Samuel Barber (1910-1981) was not only a superb composer, but a gifted singer and a virtuoso pianist. His “Prayers of Kierkegaard,” for soprano soloist, chorus and orchestra was commissioned by Serge Koussevitzky, and premiered by Leontine Price and the Boston Symphony in 1954 under the direction of Charles Munch. Barber chose four prayers of Danish philosopher and theologian, Soren Kierkegaard (1813-1855), as the text for his work, which plays out as a unified single movement with great contrasts. Conducted by the much admired Carole Ott (who also conducts the Winston-Salem Symphony Chorale), the work starts a cappella with just men’s voices before adding orchestra, women’s voices and eventually solo soprano, Chelsea Bonagura. Dr. Ott led the structure of the work with authority and clarity, saving the forces for the climax near the end of the third prayer and carefully guiding the fugal interlude before the fourth prayer and the satisfying Bach-like chorale at the close. Ms. Bonagura has a beautiful sound, warm and rich, but was hard to understand from the first row of the balcony, even following the printed text in the program notes. On the other hand, the purity of the vowels of the chorus made them easy to understand although there was an almost allergic avoidance of the sibilant “s!”

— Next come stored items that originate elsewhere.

Learned estimates of DFT results (not simulated directly):

[ML-r²SCAN+rVV10] Mn4Sb12Te5Se15S2(112) (space group P4mm), from the bulk band edges: ionisation energy = 4.85 eV
[ML-HSE06 with spin–orbit coupling] In0.625Al0.25Ga0.125As/InAlAs (In content 81.25%) heterojunction grown on InP(001) (remark: this method failed a lab check): VBM of the first layer relative to the second layer = -0.09 eV
[ML-r²SCAN] amorphous Si80Mg20 oxynitride with 28% N (remark: a learned potential made the glass): predicted E_g (with band tails) = 3.60 eV
[ML-HSE] Ta2SnO6 (space group C2/c), substitutional Sb on the Sn site (Sb(Sn)) (remark: further charges may be stable): (1+/0) defect level above the top of the valence band = 2.59 eV
[ML-r²SCAN+rVV10 with HSE06 band edges] C15H13F (space group Cc), O on F's site (remark: further charges may be stable): acceptor ionization energy (0/1-) = 2.50 eV
[ML-r²SCAN] GaTaO4 (space group P-4c2), (001) surface: ionisation energy = 7.41 eV
[ML-r²SCAN] Y3Re2B6IrPd7(010) (space group Cmcm): vacuum work function = 4.28 eV
[ML-r²SCAN] MgAu/Si(111) interface, with Ca segregation: interfacial energy σ = 0.42 J/m^2
[ML-HSE] Na4CuSi8NiO20(010) (space group C2/m), from the bulk band edges: ionisation energy = 7.06 eV
[ML-r²SCAN+rVV10] Pt3Ra2Ba6S (space group Pmma): elastic shear modulus = 8.9 GPa
[ML-r²SCAN and r²SCAN+rVV10] GaMgAgSe3 (space group Cm): ε(0) = 8.9
[ML-G0W0 with spin-orbit coupling] HfSi3Cl4O6 (space group C2): predicted energy gap = 8.24 eV
[an ML model of a dielectric-dependent hybrid with spin–orbit coupling] β-Al0.5In0.5GaO3/β-Al0.5In0.25Ga1.25O3 on β-Al0.5In0.5GaO3(010) (remark: this method failed a lab check): VBM of the first layer relative to the second layer = 0.06 eV
[ML-r²SCAN] Ni3Nb/Al2O3 stack (remark: a learned potential made the glass; this method failed a lab check): effective metal work function = 4.26 eV
[ML-r²SCAN+rVV10 with HSE06 band edges] Li3As11 (space group Cm), substitutional O on the As site (O(As)), optimal growth conditions for forming the defect (remark: further charges may be stable): formation energy with the Fermi level at midgap = 2.27 eV
[ML-r²SCAN+rVV10 with HSE06 band edges] AlN(11-20) covered by monoclinic MoO2(010) (remark: this method failed a lab check): barrier height Φ_Bn = 3.23 eV
[ML-r²SCAN] RhNa2TeO6 (space group R32): predicted energy gap = 0.44 eV
[ML-r²SCAN] Ir2Si (space group I4/mmm): incompressibility = 297 GPa
[ML-r²SCAN with HSE06 band edges] YMo2SbO9 (space group C2/c), Mn on Mo's site, in the growth that favours it most (remark: further charges may be stable): formation energy with the Fermi level at midgap = 2.79 eV
[ML-r²SCAN+rVV10] Ge29Sb9Te38Se24 glass (remark: a learned potential made the glass): E = 21.0 GPa
[ML-HSE] Sr4C3O10 (space group I4/mmm), Sr self-interstitial (Sr(i)) (remark: further charges may be stable): (1+/0) defect level above the top of the valence band = 4.76 eV
[ML-HSE] Li12Na8Ba5N10 (space group Pmc21): predicted energy gap = 1.47 eV
[ML-r²SCAN+rVV10] Fm-3m Au(111) on P-3m1 SnSe2(0001) (remark: this method failed a lab check): W_sep = 0.77 J/m^2
[ML-r²SCAN+rVV10 with HSE06 band edges] NaBiO3(0001) on a t-ZrO2(100) substrate: VBM of the film relative to the substrate = -1.37 eV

Nb3Te/AlN (0001) metal-semiconductor junction by ML-r2SCAN meta-GGA -> areal energy density of the interface 2.19 J/m2
monoclinic Ag2BiF6 in C2/m, (001)-oriented surface by ML-r2SCAN meta-GGA -> specific surface energy 0.23 J/m2
R-3m Bi2Te3 (0001)/P42/mnm MgF2 (110) stack by ML-r²SCAN+rVV10 with HSE06 band edges -> ΔEv (Bi2Te3 relative to MgF2) 5.89 eV
interface of Ge0.25Si0.75 with Ge0.3125Si0.6875, coherently strained to (001)-oriented Si0.75Ge0.25 by ML-HSE06 + SOC (remark: this method failed a lab check) -> ΔEc (Si0.6875Ge0.3125 relative to Si0.75Ge0.25) 0.05 eV
monoclinic Ag2CdSe2SnTe2 in Pc by ML-r²SCAN+rVV10 -> predicted band gap Eg 0.32 eV
interface of Ga0.375In0.625As with InP, coherently strained to (110)-oriented GaSb by ML-HSE06 + SOC (remark: this method failed a lab check) -> ΔEc (InP relative to In0.625Ga0.375As) 0.37 eV
monoclinic C4Nb2O13 in Pc, (010)-oriented surface by ML-r2SCAN meta-GGA -> specific surface energy 0.64 J/m2
R-3m Ba3As2O8(0001) on Ibam SiS2(100) by ML-r²SCAN+rVV10 (remark: this method failed a lab check) -> work of separation (WoS) 0.20 J/m2
triclinic Ac6Cl15La9O35Si10 in P-1 by ML-r2SCAN meta-GGA -> me* 23.4 m₀
cubic GeSe4Y2 in Fd-3m, iodine on the selenium site (I_{Se}) by an ML model of the study of a defect (r²SCAN+rVV10, against HSE06's band edges) (remark: further charges may be stable) -> ΔEf of the defect at midgap under optimal growth conditions for its formation 1.21 eV
ScH2/InGaAs2 (110) metal-semiconductor junction by ML-r2SCAN meta-GGA -> areal energy density of the interface 0.33 J/m2
RaYScTe4 in P-1 by ML-r²SCAN, quasi-harmonic to first order -> mean linear thermal expansion coefficient at 300 K from r2SCAN 13.8 10⁻⁶/K
interface between Ga (010) and wurtzite-structured ZnO (11−20) by ML-r²SCAN+rVV10 with HSE06 band edges -> n-type SBH -0.11 eV
a-Hf0.8Sr0.2Se1.31N0.33/4H-SiC interface by ML-r²SCAN with hybrid band edges (remark: a learned potential made the glass; this method failed a lab check) -> conduction band discontinuity (barrier for electrons) 0.18 eV
cubic MgSc2Se4 (magnesium scandium selenide) in Fd-3m, bromine on the selenium site (Br_{Se}) by ML-HSE06 hybrid DFT (remark: further charges may be stable) -> (1+/0) level relative to the valence band maximum 2.01 eV
a-W–Ba–O (22.2 at.% W, 5.6 at.% Ba and 72.2 at.% O) by ML-r2SCAN meta-GGA (remark: a learned potential made the glass) -> static relative permittivity εr 10.7
HfO2 in Pnma, Sc on Hf's site, in the growth that favours it most by ML-r²SCAN with HSE06 band edges (remark: further charges may be stable) -> defect formation enthalpy with the Fermi energy at midgap 0.27 eV
interface of Ba0.5Pb0.5Hf0.25Ti0.75O3 with KNb0.5Ta0.5O3, coherently strained to (001)-oriented AgNbO3 by an ML model of a dielectric-dependent hybrid + SOC (remark: this method failed a lab check) -> ΔEv (Ba0.5Pb0.5Hf0.25Ti0.75O3 relative to KTa0.5Nb0.5O3) 0.89 eV
Sm5SbTe5 in C2/m, (010) surface by ML-r2SCAN meta-GGA -> specific surface energy 0.44 J/m2
Fm-3m ZrN (100)/I-42d CuAlSe2 (101) contact by ML-r²SCAN+rVV10 with HSE06 band edges (remark: this method failed a lab check) -> n-type SBH 0.78 eV
rhombohedral GaO3Y in R-3c by ML-r²SCANh -> high-frequency dielectric constant 4.02
interface of In0.375Ga0.625As0.8125P0.1875 with Ga0.4375Al0.5625As, coherently strained to (001)-oriented GaAs by ML-HSE06 + SOC (remark: this method failed a lab check) -> ΔEv (In0.375Ga0.625As0.8125P0.1875 relative to Al0.5625Ga0.4375As) 0.37 eV
cubic Mo (molybdenum) in Im-3m, dilute solid solution of hafnium by ML-r2SCAN meta-GGA -> solution energy referenced to the solute's elemental chemical potential -0.46 eV
interface of β-Al0.25In0.5Ga1.25O3 with β-Ga1.5In0.5O3, coherently strained to (010)-oriented β-In0.25Ga1.75O3 by an ML model of a dielectric-dependent hybrid + SOC (remark: this method failed a lab check) -> ΔEc (β-In0.5Ga1.5O3 relative to β-Al0.25In0.5Ga1.25O3) -0.19 eV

The entire second half of the concert was given to the shortest of Gustav Mahler’s nine (or ten) symphonies, the charming and almost Schubertian Fourth Symphony in G, under the direction of Kevin M. Geraldi. Mahler is always a challenge to the principal players of the orchestra, who must not only handle the tonal and technical demands of their parts, but also the idiosyncrasies and innovations of Mahler the composer – things such as playing an un-tuned violin (scordatura in the second movement) or lifting the oboes or clarinets or horns high, with their bells pointing upward. And then there is the problem of balancing the modern brass with the strings, even without trombones or tuba. Occasionally, especially in some very soft passages, one wished for a dozen more string players to augment the 43 already on stage. Maestro Geraldi was clearly at ease with his forces and the score, although occasionally his “deliberate, unhurried” tempos plodded. Soprano soloist Joann Martinson has a delicate but beautiful and simple voice; unfortunately it rarely carried over the orchestra to the balcony. There were some very fine solos from  Craig Giordano, principal horn, Anna Darnell, clarinet , Casey Davis, English horn, and by the concertmaster, Ryan Silvestri.

Academia often provides an advantage that is not afforded professional ensembles: rehearsal time, and plenty of it, usually stretched over several weeks, thereby giving the young musicians time to assimilate new works and to practice between rehearsals. The sometimes under-rehearsed professional orchestra has, by contrast, the advantage of highly trained seasoned performers who meet daily for a number of hours at a sitting. Because of the costly but limited rehearsal time, the rehearsal is terse (sometimes tense) and the conductor is called upon to gesticulate efficiently and precisely, offering explanations only when the gesture has failed to communicate.

And so in this concert, the admirable precision of cut-offs, attacks and entrances occurred because of excellent rehearsing and sometimes despite the gestures of the conductors rather than because of them. (I am thinking if some intricate mallet entrances in a slow section of the Barber, and some 16th note cello and bass passages early in the Mahler.) And perhaps for the same reason, sometimes conducting gestures appeared grandiose rather than forceful, balletic rather than expressive and suggestive rather than precise. Except perhaps for moments in the Barber, the performances seemed safe rather than daring and careful rather than carefree: the element of risk had been eliminated.